Commercial real estate gets worse

ByABC News
August 17, 2009, 11:33 PM

— -- The commercial real estate downturn is deepening, threatening to slow the economic recovery.

To try to contain the damage, the Federal Reserve said Monday that it will extend into 2010 a program to help investors buy commercial property loans. But some say that will have limited impact.

"We seem to be nearing the end of the recession but the situation in the commercial real estate market is getting worse," says Patrick Newport, an analyst at IHS Global Insight.

About $83 billion of office, retail, industrial and apartment properties have fallen into default, foreclosure or bankruptcy this year, says research firm Real Capital Analytics. The default rate for commercial mortgages jumped from 1.62% to 2.25% in the first quarter and should hit 4.1% by the end of the year, says Sam Chandan, president of Real Estate Econometrics. The carnage will likely cut half a percentage point off economic growth this year and in 2010, Newport says.

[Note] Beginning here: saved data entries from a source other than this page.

crystal; method; remark; static dielectric constant
Ge–Se–S glass (33 at.% Ge, 47 at.% Se and 20 at.% S); ML-r2SCAN; a learned potential made the glass; 7.6
Si-B-O-N glass (cation ratio Si:B = 78:22, N/(N+O) = 0.29); ML-r2SCAN; a learned potential made the glass; 4.68
TiAlSiOx glass (Ti:Al:Si = 42:42:16); ML-r2SCAN; a learned potential made the glass; 13.0
BaZrOx glass (Ba:Zr = 54:46); ML-r2SCAN; a learned potential made the glass; 17.2
SiAlHfOx glass (Si:Al:Hf = 35:34:31); ML-r2SCAN; a learned potential made the glass; 8.9
amorphous Zr60Mo31Ba9 oxide; ML-r2SCAN; a learned potential made the glass; 18.5
amorphous W73Zn27 oxynitride with 24% N; ML-r2SCAN; a learned potential made the glass; 13.6
Si-Al-Y-O-N glass (cation ratio Si:Al:Y = 49:28:23, N/(N+O) = 0.4); ML-r2SCAN; a learned potential made the glass; 10.5
ZnZrOx glass (Zn:Zr = 67:33); ML-r2SCAN; a learned potential made the glass; 17.5
HfTiBaOx glass (Hf:Ti:Ba = 67:19:14); ML-r2SCAN; a learned potential made the glass; 18.6
amorphous Sb47Ge39Si14 oxide; ML-r2SCAN; a learned potential made the glass; 9.7
ZnHfWOx glass (Zn:Hf:W = 58:29:13); ML-r2SCAN; a learned potential made the glass; 16.0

Fueled by easy credit, developers built too many shopping malls and office buildings from 2004 to 2007. As the economy soured, vacancy rates rose. Property values are down about 40% from their 2007 peak, Deutsch Bank says, and loans for commercial properties have come to a virtual standstill.

Hundreds of smaller regional banks, which are heavily exposed to commercial mortgages, could go bankrupt the next two years, Newport says.

Unwilling to seize devalued properties in a moribund market, lenders have foreclosed on fewer than 10% of the loans, says Real Capital Analytics. That's prolonging the crisis by keeping properties from being resold at lower prices, says New York real estate lawyer Edward Mermelstein.

A bigger problem: the nearly $1 trillion in short-term commercial mortgages slated to mature by the end of 2010. With property owners unable to refinance, even solid loans could go into default.

To ease that crunch, the Federal Reserve is extending a program to lend investors up to $200 billion to buy assets backed by commercial mortgages and consumer loans. The program, which has lent just $29.6 billion, was to expire by year's end.